On Wednesday, August 15, 2007, the system was completely disabled for 24 hours.
"They were taking so long to dispatch cars to jobs that 10 minutes had elapsed by the time they got around to the next code one [top priority] call-out ," he said.
"It was total bedlam out there; every crew would have gone home without a break.
"Ambulances were crossing over each other and were going where other units had just been."
The crash was the second in five weeks, after IT postponed the upgrade following an initial spate of maintenance problems that disabled the system overnight.
The downed dispatch system uses Automatic Vehicle Locators (AVLs) over GPS to pinpoint the location of the state's ambulances on a map, and automatically routes calls to the nearest available unit.
A digital radio network alerts ambulances of call-outs using selective calling, and information including the job time, case number, address of incident, and a brief job description is sent to pagers inside the vehicles.
A mobile data terminal, similar to the on-board computers used by the police and fire services, was introduced last year to stream updated information to the pagers and reduce radio congestion.
A spokesperson for the Victorian government's Emergency Services Telecommunications Authority (ESTA), which took control of the dispatch system from its original designer Intergraph, said the system is updated every few years.
While he could not explain the exact details of the problem, he said it originated in the networking interface between two of the three emergency call centres, and has since been repaired.

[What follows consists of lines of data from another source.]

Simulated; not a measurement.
{"formula": "RuP3O9", "space_group": "P2_1/c", "property": "orbital make-up of the electronic states", "method": {"name": "r²SCAN, with Löwdin's projections of the states", "program": "our DFT code", "known_error": "In our tests on 61 crystals, our DFT code and VASP agreed within 0.05 eV on a centre and 1 point on a share nine times in ten, but another choice of orbitals often changes a share by 10 to 60% of itself, and typically moves a centre by 0.1 eV, or by 0.3 for an early metal's d and 0.7 for a metal's p."}, "notes": ["Our DFT code projects the states on free atoms' orbitals, made orthogonal by Löwdin's method, and our own script averages over energy, so counts and shares are approximate.", "A shell's centre is the mean energy of the middle 80% of its filled states, over all its element's atoms, and its marks are the means around their 10% and 90% points. Its count includes its share of the bonds, so a formally empty shell has one too.", "Energies are from the valence-band top, and states are counted down to −12 eV. A shell may have gaps between its marks, so its centre is a mean and needn't be a level. Weight in a distant band can pull a mark far out, and the centre too.", "The shares of the highest filled and the lowest empty state are means over any states that are degenerate with them. Those within 0.3 eV can differ, since a flatter band nearby can outweigh that state.", "The rest of the states lies in shells that aren't named, such as most elements' outer s, or in no orbital, as between the atoms. Most metals' empty p shells aren't projected on, so their neighbours' counts and shares take in part of that weight.", "The remaining notes are on the crystal's structure and ground state.", "A real form can lie above another if it is made at high pressure or temperature. DFT can also misrank two forms, as r²SCAN puts rutile above anatase, and hcp Co above bcc.", "r²SCAN can choose the wrong magnetic order, or give one to a crystal that really has none."], "caution": "Some of these results are doubtful; see the notes after them.", "values": {"filled_shells": {"Ru 4d": {"electrons_per_atom": 6.2, "centre_eV": -2.35, "lower_mark_eV": -7.9, "upper_mark_eV": -0.2}, "P 3p": {"electrons_per_atom": 1.0, "centre_eV": -7.89, "lower_mark_eV": -11.2, "upper_mark_eV": -4.1}, "O 2p": {"electrons_per_atom": 4.8, "centre_eV": -5.57, "lower_mark_eV": -9.0, "upper_mark_eV": -3.4}}, "shares_within_0.3_eV_of_the_valence_band_top_percent": {"Ru 4d": 79, "O 2p": 17, "P 3p": 2, "the rest": 3}, "shares_within_0.3_eV_of_the_conduction_band_bottom_percent": {"Ru 4d": 81, "O 2p": 14, "P 3p": 2, "the rest": 2}, "shares_of_the_highest_filled_state_percent": {"Ru 4d": 76, "O 2p": 22, "P 3p": 1, "the rest": 2}, "shares_of_the_lowest_empty_state_percent": {"Ru 4d": 82, "O 2p": 11, "P 3p": 3, "the rest": 3}, "other_spins_edge_below_the_valence_band_top_eV": 0.37, "other_spins_edge_above_the_conduction_band_bottom_eV": 1.59, "top_and_bottom_have_opposite_spins": false}, "structure": {"cell": {"a": 6.328, "b": 15.426, "c": 8.396, "beta": 106.71}, "sites": [["Ru", "4e", 0.1197, 0.1359, 0.3783], ["P", "4e", 0.1513, 0.0445, 0.7218], ["P", "4e", 0.21, 0.1594, 0.0165], ["P", "4e", 0.4082, 0.614, 0.2031], ["O", "4e", 0.0594, 0.0044, 0.344], ["O", "4e", 0.0667, 0.1488, 0.1293], ["O", "4e", 0.1761, 0.0728, 0.9077], ["O", "4e", 0.1842, 0.2341, 0.9027], ["O", "4e", 0.1863, 0.123, 0.6268], ["O", "4e", 0.1978, 0.6634, 0.1392], ["O", "4e", 0.3609, 0.5172, 0.2506], ["O", "4e", 0.4445, 0.1118, 0.4064], ["O", "4e", 0.4649, 0.1531, 0.1198]], "relaxed_in": "r²SCAN", "starting_structure": "a calculated one from the Materials Project"}, "ground_state": {"method": "r²SCAN", "program": "our DFT code", "energy_above_hull_meV_per_atom": 12, "magnetic_order": "ferromagnetic", "kind_of_order_is_decided_in_this_method": false}, "notes_on_the_results": {"notes": ["What a shell has below the lowest energy that is counted, as in the 2s bands of N, O and F, is left out, so its count can be short. That limit may run through a band here, so the marks and centres of P 3p may depend on it.", "The remaining notes are on the crystal's structure and ground state.", "The crystal lies 12 meV per atom above another structure of this formula, one from the Materials Project in space group P-1.", "The magnetic order is undecided, since the lowest states are too close to rank with confidence.", "The gap depends on the order: in r²SCAN and on the same k-points, another state, with opposed spins and no net moment, has a gap that is 0.07 eV wider.", "Without a U, the gap in r²SCAN of a compound with moments on an open d shell can be several times too narrow.", "The ground state leaves out spin–orbit coupling, which is strong on Ru, and can change or remove the moments, and with them the order and any gap."]}, "run_times": {"this_property": ["Our DFT code, r²SCAN single point with density of states (52 atoms, 60 k-points, 252-point k-mesh for the density of states, spin-polarised): 9.1 min on 16 vCPUs (AMD EPYC)."]}}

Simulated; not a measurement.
{"formula": "V2O5", "space_group": "Pmmn", "property": "point defect", "of": {"defect": "O vacancy", "site": ["O", "4e", 0.25, 0.1032, 0.4852]}, "method": {"name": "DD-RSH-CAM supercell at one k-point, with the atoms held where r²SCAN+rVV10 left them after a search in PBEsol, and corrected for its size", "program": "VASP 6.6.1, with our DFT code for the band gap and the permittivities, and pydefect 0.10.1 for the correction", "known_error": "Seven anion vacancies' levels were 0.2 eV from measured ones on average."}, "notes": ["Only the nearest neighbours are listed, so longer bonds may be left out.", "The remaining notes are on the crystal's structure and ground state.", "A real form can lie above another if it is made at high pressure or temperature. DFT can also misrank two forms, as r²SCAN puts rutile above anatase, and hcp Co above bcc.", "In our tests on thirteen oxides of pentavalent V, the gap in r²SCAN was from 13% narrower than the measured one to 30% wider, and more often wider."], "caution": "Some of these results are doubtful; see the notes after them.", "structure": {"origin_choice": 2, "cell": {"a": 3.535, "b": 11.563, "c": 4.222}, "sites": [["V", "4e", 0.25, 0.1018, 0.1119], ["O", "2a", 0.25, 0.25, 0.0065], ["O", "4e", 0.25, 0.1032, 0.4852], ["O", "4e", 0.25, 0.5687, 0.9962]], "relaxed_in": "r²SCAN+rVV10", "starting_structure": "a measured one from the Crystallography Open Database"}, "values": {"host_band_gap_eV": 4.48, "stable_charges": [2, 1, 0], "further_charges_may_be_stable": true, "transition_levels": [{"charges": "+2/+1", "above_valence_band_eV": 1.63, "below_conduction_band_eV": 2.85}, {"charges": "+1/0", "above_valence_band_eV": null, "below_conduction_band_eV": null}]}, "ground_state": {"method": "r²SCAN+rVV10", "program": "our DFT code", "energy_above_hull_meV_per_atom": 13, "magnetic_order": "none"}, "notes_on_the_results": {"notes": ["Charges from +2 to 0 were calculated, in a supercell of 112 atoms whose images lie 11.0 Å apart. There, at one mean-value k-point, away from Γ, VASP relaxed six defect structures with PBEsol, and then, with r²SCAN+rVV10, the best at each charge that the defect held. A relaxation stops, often at its first step in the second functional, once it is predicted to gain under 4 meV more in the first or 8 meV in the second, and that gain is counted. One that runs out of steps may have up to 50 meV left. The size correction (after Kumagai and Oba) uses a static permittivity of 5 to 27 by axis. Of three sites it is on the one that is lowest at a charge of +2, by 2.15 and 2.21 eV in PBEsol. Its other charges were started only there, and on another site its levels may differ.", "VASP then ran DD-RSH-CAM on two of the defect's structures and on the perfect cell, with the atoms held. Those are the states that were stable in r²SCAN or might become so, and the hybrid hasn't tested any other charge. The valence-band top is the perfect cell's highest level, moved by r²SCAN's step from its k-point to the true top, and the gap of 4.5 eV is DD-RSH-CAM's by our DFT code. DD-RSH-CAM's share of exact exchange falls from 100% at short range to 19% at long range, which is the inverse of the crystal's electronic permittivity, and is half way between at 0.4 Å. Where a band edge is made of d levels whose shell isn't full, DD-RSH-CAM's gap can be far too wide: by 1 to 3 eV in the monoxides from MnO to NiO (Liu et al., 2020, J. Phys.: Condens. Matter 32, 015502). In our tests it is 0.7 eV too wide in TiO₂, whose shell is empty, and in LiCoO₂, whose cobalt has no moment, it is 6.5 eV where HSE06 gives 4.2.", "As the Fermi level rises through the gap, the defect's charge goes from +2 to +1, then 0. (+2/+1) lies 1.63 eV above the valence-band top and 2.85 eV below the conduction-band bottom. (+1/0) isn't settled: at a charge of 0, a further electron may well be held like the one before it, but this method can't show by how much. It isn't known whether the defect can turn negative.", "Counting from the valence-band top, the study from r²SCAN+rVV10's energies, in HSE06's gap of 3.3 eV, has (+2/+1) at 2.47 eV; (+1/0) not settled. That puts (+2/+1) 0.79 eV below HSE06's conduction-band bottom. That study's energy at a charge of +1 isn't plain r²SCAN's, whose self-interaction tends to spread a carrier. The trapped electron's energy is taken from its orbital, as calculated in the same structure without that carrier.", "At a charge of +2, one V atom nearby moves 1.0 Å away from the site, and then has 5 O at 1.71 to 1.99 Å. At a charge of +1, with one unpaired electron and 84% of the atoms' spin on one V, one V atom nearby moves 1.0 Å away from the site, and then has 5 O at 1.68 to 2.00 Å.", "At a charge of +1, DD-RSH-CAM leaves a force of 5.1 eV/Å, net of any in the perfect cell, on an atom, so that state might gain up to some tenths of an eV by relaxing. With self-interaction taken out, the study in r²SCAN traps an electron 0.79 eV from the conduction-band bottom, at a charge of +1. Methods can differ by half an eV or more on such a carrier, even on one structure.", "The remaining notes are on the crystal's structure and ground state.", "The crystal's relaxation began in space group Pmn2_1 with 14 atoms in the primitive cell, and ended within 0.03 Å of the higher symmetry of space group Pmmn.", "The crystal lies 13 meV per atom above another structure of this formula, one from our own calculations in space group P4/n."]}, "run_times": {"this_property": ["Our DFT code, r²SCAN DFPT permittivity and Born charges with their ground state (14 atoms, 100 k-points, further k-points of its own for the field's response): 11 s on 16 vCPUs (AMD EPYC).", "Our DFT code, RPA@r²SCAN dielectric matrix at one q-point with its ground state (14 atoms, 4 k-points, 720 empty bands, 150 eV screening cutoff): 14 s on 16 vCPUs (AMD EPYC).", "Our DFT code, DD-RSH-CAM single point (14 atoms, 64 k-points): 45 s on 16 vCPUs (AMD EPYC).", "Our DFT code, DD-RSH-CAM's screened stand-in single point with band energies (14 atoms, 64 k-points, bands at 3 k-points): 68 s on 16 vCPUs (AMD EPYC).", "Our DFT code, r²SCAN single point, 2 runs (14 atoms): 6 s (48 k-points) and 9 s (224 k-points) on 4 vCPUs (AMD EPYC).", "Our DFT code, r²SCAN single point with band energies (14 atoms, 48 k-points, bands at 97 k-points): 7 s on 16 vCPUs (AMD EPYC).", "Our DFT code, r²SCAN single point with band energies, 3 runs (14 atoms): from 8 s (48 k-points, bands at 31 k-points) to 9 s (120 k-points, bands at 4 k-points) on 4 vCPUs (AMD EPYC), summing to 25 s.", "Our DFT code, HSE06 single point with band energies (14 atoms, 64 k-points, bands at 3 k-points): 49 s on 16 vCPUs (AMD EPYC).", "Our DFT code, r²SCAN DFPT Γ-point phonons, permittivity and Born charges with their ground state (14 atoms, 100 k-points, further k-points of its own for the field's response): 31 s on 16 vCPUs (AMD EPYC).", "pydefect, finite-size charge corrections, 14 runs: 2 to 6 s each on 4 vCPUs, summing to 42 s.", "Its runs, timed or not, include those on the perfect crystal, and the semilocal search for the defect's structures."]}}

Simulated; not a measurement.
{"formula": "Sr3NiInO6", "space_group": "C2/c", "property": "orbital make-up of the electronic states", "method": {"name": "r²SCAN+U (U = 2.4 eV on Ni), with Löwdin's projections of the states", "program": "our DFT code", "known_error": "In our tests on eleven compounds of Cr to Ni, VASP's U, which acts on other orbitals than our DFT code's, gave the d states 1 to 9 points more of the valence edge, in one made the lowest empty state another band's, and moved the d states' centre up by up to 0.4 eV and the anion's p down by up to 0.6 in the five where those were compared, while another choice of orbitals often changes a share by 10 to 60% of itself."}, "notes": ["Our DFT code projects the states on free atoms' orbitals, made orthogonal by Löwdin's method, and our own script averages over energy, so counts and shares are approximate.", "A shell's centre is the mean energy of the middle 80% of its filled states, over all its element's atoms, and its marks are the means around their 10% and 90% points. Its count includes its share of the bonds, so a formally empty shell has one too.", "What a shell has below the lowest energy that is counted, as in the 2s bands of N, O and F, is left out, so its count can be short.", "Energies are from the valence-band top, and states are counted down to −12 eV, or −17 for In 5s. A shell may have gaps between its marks, so its centre is a mean and needn't be a level. Weight in a distant band can pull a mark far out, and the centre too.", "The U lowers the filled states of the shell that it acts on and raises the empty ones, so these figures depend on its size.", "The shares of the highest filled and the lowest empty state are means over any states that are degenerate with them. Those within 0.3 eV can differ, since a flatter band nearby can outweigh that state.", "The rest of the states lies in shells that aren't named, such as most elements' outer s, or in no orbital, as between the atoms. Most metals' empty p shells aren't projected on, so their neighbours' counts and shares take in part of that weight.", "The empty d shell of Sr is projected on for the shares, and not for the counts.", "The d shell of Sr is wide enough to take in part of the neighbours' states, so its weight in the filled states can be too high.", "These states are calculated without spin–orbit coupling, which would split In 5p.", "The remaining notes are on the crystal's structure and ground state.", "In our tests on oxides, the gap in r²SCAN with a U missed measured ones by 0.5 eV on average, and was about as often too wide as too narrow.", "r²SCAN+U can choose the wrong magnetic order, or give one to a crystal that really has none.", "With a U, an order of the d orbitals can distort a crystal far more than it really does."], "caution": "The crystal's structure or ground state is in some doubt; see the notes after the results.", "values": {"filled_shells": {"Ni 3d": {"electrons_per_atom": 8.1, "centre_eV": -3.47, "lower_mark_eV": -5.1, "upper_mark_eV": -1.3}, "In 5s": {"electrons_per_atom": 0.6, "centre_eV": -5.21, "lower_mark_eV": -5.9, "upper_mark_eV": -2.8}, "In 5p": {"electrons_per_atom": 0.7, "centre_eV": -3.18, "lower_mark_eV": -4.6, "upper_mark_eV": -1.9}, "O 2p": {"electrons_per_atom": 5.2, "centre_eV": -2.26, "lower_mark_eV": -4.5, "upper_mark_eV": -1.0}}, "shares_within_0.3_eV_of_the_valence_band_top_percent": {"O 2p": 72, "Ni 3d": 21, "Sr 4d": 4, "the rest": 3}, "shares_within_0.3_eV_of_the_conduction_band_bottom_percent": {"O 2p": 53, "Ni 3d": 38, "Sr 4d": 4, "the rest": 5}, "shares_of_the_highest_filled_state_percent": {"O 2p": 74, "Ni 3d": 20, "Sr 4d": 2, "the rest": 3}, "shares_of_the_lowest_empty_state_percent": {"O 2p": 52, "Ni 3d": 40, "Sr 4d": 3, "In 5p": 1, "the rest": 5}, "other_spins_edge_below_the_valence_band_top_eV": 0.73, "other_spins_edge_above_the_conduction_band_bottom_eV": 1.57, "top_and_bottom_have_opposite_spins": false}, "structure": {"cell": {"a": 9.063, "b": 9.616, "c": 6.85, "beta": 92.45}, "sites": [["Sr", "4e", 0, 0.1192, 0.25], ["Sr", "8f", 0.1864, 0.4333, 0.3794], ["Ni", "4c", 0.25, 0.25, 0], ["In", "4e", 0, 0.7446, 0.25], ["O", "8f", 0.0696, 0.3469, 0.0452], ["O", "8f", 0.1258, 0.0929, 0.9135], ["O", "8f", 0.2221, 0.3214, 0.7048]], "relaxed_in": "r²SCAN+U (U = 2.4 eV on Ni)", "starting_structure": "a calculated one from the Materials Project"}, "ground_state": {"method": "r²SCAN+U", "program": "our DFT code", "energy_above_hull_meV_per_atom": 0, "magnetic_order": "ferromagnetic", "kind_of_order_is_decided_in_this_method": false}, "notes_on_the_results": {"notes": ["The remaining notes are on the crystal's structure and ground state.", "The crystal's relaxation began in space group R-3c with 22 atoms in the primitive cell, and didn't keep that symmetry.", "The magnetic order is undecided, since the lowest states are too close to rank with confidence.", "The gap depends on the order: in r²SCAN+U and on the same k-points, another state, with opposed spins and no net moment, has a gap that is 0.09 eV wider.", "The electrons with a U may settle in several states, and this is the lowest that a search found in this cell."]}, "run_times": {"this_property": ["Our DFT code, r²SCAN+U single point with density of states, 2 runs (88 atoms, 60 k-points, 144-point k-mesh for the density of states, spin-polarised): 15 to 20 min each on 32 vCPUs.", "Of these, the runs added for the analysis of the shells (methods run: r²SCAN+U) used 8.0 vCPU-hours.", "Of these, the runs added for the analysis of the band edges (methods run: r²SCAN+U) used 10 vCPU-hours.", "A calculation may also rest on runs that weren't added for it."]}}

"It was isolated when we found [problems] in data transfer from one call centre to another; there were a number of variables, but a solution has been devised which brought the other two centres back online," he said.
The system's time-to-answer call monitoring came under fire back in 2000 when it was found the routing architecture reset waiting times.
Unanswered calls were pushed though three tiered lines of priority after each call had rung-out for 15 seconds.